» **PROBLEM REQUIREMENTS**
Use the travel post to answer these questions.
1. Which library is a block or two from the hotel?
2. What kind of boots did the writer buy?
3. From where did youtsk get skateshoes?

» **TEXT SECTION**
The 'hotel' we've been staying in is pretty dank but not gross or filthy, just kind of bare-bones tiny room, but hey there's a sink in there. Oh that's because the shower and wc are down the hall. Uh duh. The view from the little window is not bad, though, and it's £cheap. It's really in a nice central location, as well and a block or two from the British Library in case you're in need of some book-larnin'.

Random urban exploration, man, it's the best. Yessuh.

I broke down and bought some tall stompystomp boots:

youtsk got some really swanky skateshoes from Swear as well, really cheap yo:

Not bad doc!

Yuh so... I'm kind of digging my vacation thing, the museuming starts tomorrow perhaps. t's friend is coming to London and so I get to have the whole tiny weird hotel room to myself while he runs off and lives it up in some luxuriant Hyde Park palace with like, rose-scented fingerbowls and kowtowing servants and all that. Hahaha. It's not like we're not going to go run around while his other friend's in town, we just won't be crammed in to the same tiny closet of a hotelroom yo.

» **SOURCE DATA**
DFT results

Task: estimate the PBE result for a substitutional Sn impurity at the Ga site (Sn_Ga) in GaAl₃P₃As (#25) (1 of 4 replaced).
Answer: substitution energy E_sub 1.65 eV

Q: What does optB88-vdW give for Zr₃NbMoWN₆ (#8)?
A: The ΔEf is -1.17 eV/atom.

Task: estimate the r²SCAN result for W₂MoN₃ (#189) (remark: doubtful).
Answer: N(E) within ~0.2 eV of EF 0.489 states/eV per atom

Task: estimate the PBE result for the (110) surface of zinc-blende GaSb (F-43m) (4.3 Å film) (remark: doubtful: it includes the strain energy of another functional's geometry).
Answer: surface energy 0.34 J/m2

Q: What does PBE give for ordered Cd₀.₅Zn₀.₅O (#156)?
A: The computed HOMO-LUMO gap is 0.027 eV.

Task: estimate the r²SCAN result for the (101̄0) facet of hexagonal sodium antimonide (d_slab = 4.6 Å) (remark: doubtful: it includes the strain energy of another functional's geometry).
Answer: surface energy 0.50 J/m2

Q: What does WC give for ilmenite-type MnNiO3 (R-3) (remark: not the ground state)?
A: The magnetization M is 1.00 μB/atom.
In the lab, it shows a saturation moment per atom of 0.14 μB (ilmenite, approximate, per formula unit).

Q: What does MACE-MPA-0 (machine-learned potential) give for a substitutional Bi impurity at the Ti site (Bi_Ti) in HfZrTi₂N₄ (#2) (1 of 8 replaced)?
A: The substitution energy E_sub is 7.92 eV.

Q: What does LDA give for a neutral Sb vacancy (site 3 of 3) in Bi3Sb3Se4S2 (P3m1) (36-atom cell)?
A: The N(E) within ~0.4 eV of EF is 0.283 states/eV per atom.

Task: estimate the PBEsol result for the (11-20) surface of WSiC2 (P63mc) (7.7 Å film).
Answer: surface energy 2.19 J/m2

Task: estimate the PBE+D4 result for theta-Al₂Cu.
Answer: N(E) within ~0.2 eV of EF 0.344 states/eV per atom

Q: What does PBE give for a (101̄0)-oriented film of vanadium phosphide (ca. 8 Å thick, outermost phosphorus exchanged for selenium) (remark: doubtful)?
A: The magnetization M is 0.33 μB/atom.

Q: What does r²SCAN give for a substitutional Cl impurity at the S site (Cl_S) (site 2 of 2) in Cd₃S₂Se (#156) (1 of 8 replaced)?
A: The substitution energy E_sub is 0.60 eV.

Task: estimate the LDA result for an atomically thin sheet of ZrSnS₂Se₂ (#6) (layer count 2) (remark: doubtful).
Answer: electron work function 6.15 eV

Task: estimate the LDA result for a neutral Ru monovacancy (V_Ru) in MoRuN₂ (#194) (supercell size: 32 atoms).
Answer: N(E) within ~0.4 eV of EF 0.638 states/eV per atom

Task: estimate the rev-vdW-DF2 result for the (001) facet of Ta₂NbSi₆ (#21) (d_slab = 13.1 Å).
Answer: computed VBM–CBM gap 0.00 eV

C6H5N3OSe (P2_1, no. 4) (under 6 GPa) was studied in rVV10, where its conduction-band effective mass equals 3.41 m_0.
Within evGW@r2SCAN, InOBr (Pmmn, no. 59) is found to have a calculated E_gap of 4.38 eV.
Within GGA-PBEsol, Pt4Cd3Al (I4/mmm, no. 139) is found to have a lowest q = 0 optical phonon frequency ν_opt (minus sign if imaginary) of 67.18 1/cm.
Within r²SCAN, NbMoAuAl5 (Pmm2) is found to have a bulk modulus of 150 GPa.
Within r²SCAN, CaNi2O3 (Immm, no. 71) is found to have a max. atomic spin moment m_s of 1.658 μ_B.
Within r²SCAN, LaTaN2O (Fmmm, no. 69) (biaxial ε_∥ = +1.5%, (001) plane) is found to have a calculated E_gap of 0.90 eV. Experiment gives unstrained LaTaN2O (perovskite) an optical gap of 2.0 eV (powder, 298 K, diffuse reflectance onset).
Sc2Ag2Cu2InSn (P-4m2, no. 115) was studied in HSE (remark: without LO-TO splitting), where its highest Γ-point phonon frequency equals 228 1/cm.
Within HSE06+D3(BJ), Zr3PtS8 (P-3m1) (remark: doubtful: it includes the strain energy of another functional's geometry) is found to have a formation energy of -1.49 eV per atom.
Within r²SCAN, AuCu6In (P-6m2, no. 187) is found to have an a-axis length of 5.367 Å, a unit-cell parameter c of 4.313 Å, a D_calc of 10.70 g/cm³ and a mean NN distance of 2.585 Å.
Within HSE, MgGa2SSe3 (P1, no. 1) is found to have a conduction-band effective mass of 0.22 m_0.
Within HSE, Ca5Ir3S12 (P-62m, no. 189) (under uniaxial strain of -0.8% in the [1-100] direction) is found to have a calculated E_gap of 0.00 eV.
Within PET-OMat-S (machine-learned potential), Ru2HfVN4 (R3m, no. 160) is found to have a bulk modulus of 232 GPa.
MnWP2 (P63/mmc) was studied in GGA-PBEsol, where its formation energy equals -0.58 eV per atom.
Within MACE-MPA-0 (machine-learned potential), B5N3As2 (Cm, no. 8) (biaxial ε_∥ = -2%, (001) plane) (remark: doubtful: it relaxed to a cell whose proportions differ from the given one's by over 8%) is found to have a V/N of 8.5 Å³ per atom.
Sc5Co4Pd (P4/mmm, no. 123) (biaxial ε_∥ = -1%, (001) plane) was studied in MACE-MPA-0 (machine-learned potential), where its strain-induced change in total energy equals 2.031 meV per atom and its average in-plane stress (tensile positive) equals -2.058 GPa.
Within r²SCAN, MgLa2MoO6 (R-3, no. 148) is found to have a magnetization M of 0.20 μB per atom.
Simulation summary

| Formula | System | Functional | Remark | Gallium 2p core-level binding energy minus its mean value in the film without defects [eV] |
|---|---|---|---|---|
| low-density a-InGaZnO4 (ρ = 5.24 g/cm³) | Ga atom (neighbours O at 1.85, 1.87, 1.96 and 2.11 Å; H at 1.61 Å; nearest metal Ga at 2.72 Å; 1.61 Å from the defect) at interstitial H (charge -1; as H on metal; nearest metals Ga at 1.6 Å, Ga at 1.8 Å, Ga at 2.6 Å, Zn at 2.7 Å and Zn at 3.4 Å) | LAK ΔSCF on r²SCAN geometries | not checked against measurements; a learned potential made the glass; usually not the lowest form at this charge; without the cell's charged background, about 0.2 eV higher per unit of positive charge | -0.22 |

Calculated properties

Ga2C [P6_3/mmc]
functional: DFT (LDA)
density of states within about 0.2 eV of the Fermi level: 0.101 states/eV per atom

LaRh2B2P [I4/mmm]
functional: DFT-PBEsol
density of states within about 0.2 eV of the Fermi level: 0.122 states/eV per atom
shear modulus (Hill average): 36.82 GPa
Young's modulus (Hill average): 102.5 GPa
elastic constant C11: 291.8 GPa
elastic constant C12: 159.8 GPa
elastic constant C13: 86.23 GPa

YAu2Zn3 [P6/mmm], keeping the YNi2Zn3 lattice
functional: BLYP
density of states within about 0.2 eV of the Fermi level: 0.441 states/eV per atom

Ni5Al3 [Cmmm], +3% biaxial strain parallel to (010)
functional: OFR2
density of states within about 0.2 eV of the Fermi level: 0.456 states/eV per atom
energy relative to the unstrained cell: 13.29 meV/atom
mean in-plane stress, positive in tension: 6.023 GPa

MgTi2Mo [P4/mmm]
functional: optB88-vdW
density of states within about 0.2 eV of the Fermi level: 1.090 states/eV per atom
mean Fermi velocity: 2.560 10⁵ m/s

InGa3N3Sb [P3m1]
functional: DFT-PBEsol
density of states within about 0.2 eV of the Fermi level: 0.174 states/eV per atom

MgSn5 [P-6m2]
functional: PBEsol+D3
density of states within about 0.2 eV of the Fermi level: 0.501 states/eV per atom

SnSeTe [P-3m1], +1.5% biaxial strain parallel to (0001)
functional: DFT (LDA)
remark: doubtful
density of states within about 0.2 eV of the Fermi level: 0.553 states/eV per atom

Co3Rh [Pm-3m], keeping the Ir3Rh lattice
functional: hybrid DFT (HSE06)
remark: doubtful: the run may have ended in a false, metastable or unconverged electronic or spin state
density of states within about 0.2 eV of the Fermi level: 0.451 states/eV per atom
spin polarisation near the Fermi level: -65.69 %
largest spin moment on one atom: 2.305 μB

Ba2SrSc [Pmmm]
functional: DFT (r2SCAN)
density of states within about 0.2 eV of the Fermi level: 1.418 states/eV per atom
mean Fermi velocity: 2.209 10⁵ m/s
Drude plasma energy (mean over directions): 2.429 eV
resistivity times mean free path, ρλ (mean over directions): 27.25 10⁻¹⁶ Ω m²

Ta2CrMn2Re [C2/m]
functional: r2SCAN+rVV10
remark: doubtful
density of states within about 0.2 eV of the Fermi level: 0.778 states/eV per atom
spin polarisation near the Fermi level: 27.56 %
largest spin moment on one atom: 2.523 μB

InPd5As [P4/mmm]
functional: DFT (r2SCAN)
density of states within about 0.2 eV of the Fermi level: 0.158 states/eV per atom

* low-density non-crystalline InGaZnO$_4$ (mass density 5.24 g/cm³), In atom (bonded to 4 O and 1 H; to 5 O without the defect; 2.09 Å from the defect) at interstitial H (charge -1; as H on metal; nearest metals In at 1.9 Å, In at 2.1 Å, Ga at 3.1 Å, Ga at 3.1 Å and Zn at 3.4 Å): r2SCAN (remark: not checked against measurements; a learned potential made the glass; usually not the lowest form at this charge; without the cell's charged background, about 0.2 eV higher per unit of positive charge; with the core hole its sign may differ) In 1s XPS binding energy shift (initial-state approximation) referenced to the mean of all In sites in the defect-free film -0.09 eV, In 1s binding energy shift in the initial-state approximation, relative to the same atom without the defect -0.06 eV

Calculated properties

an N dangling bond (backed by two Ga and one Al) with O in place of the N near the interface of Al2O3 on Al0.25Ga0.75N(0001) (1.3 Å into the Al0.25Ga0.75N from interface 2, the N face, (000-1), of Al0.25Ga0.75N against Al2O3) was studied in DFT (r2SCAN) (remark: one site in one model; not checked against measurements), where its passivation reaction energy (negative if exothermic) exchanging atoms with O2 molecules and N2 molecules (Fermi level at mid-gap of Al0.25Ga0.75N) equals -4.12 eV.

YScGe (P4/nmm) / PBEsol (remark: without LO-TO splitting) / highest optical phonon frequency at Γ: 260 cm^-1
Computed values

formula & space group & system & functional & remark & result \\
\hline
YNi2Ge2 & I4/mmm & dilute Bi solute & r2SCAN meta-GGA & it replaces Ge & heat of solution ΔH$_{sol}$ at the solubility limit 0.95 eV; ΔV on adding the solute 12.5 Å³ per solute atom \\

» **ANSWER TO THIS TASK**
1. The British Library.
2. Tall stompystomp boots.
3. Swear.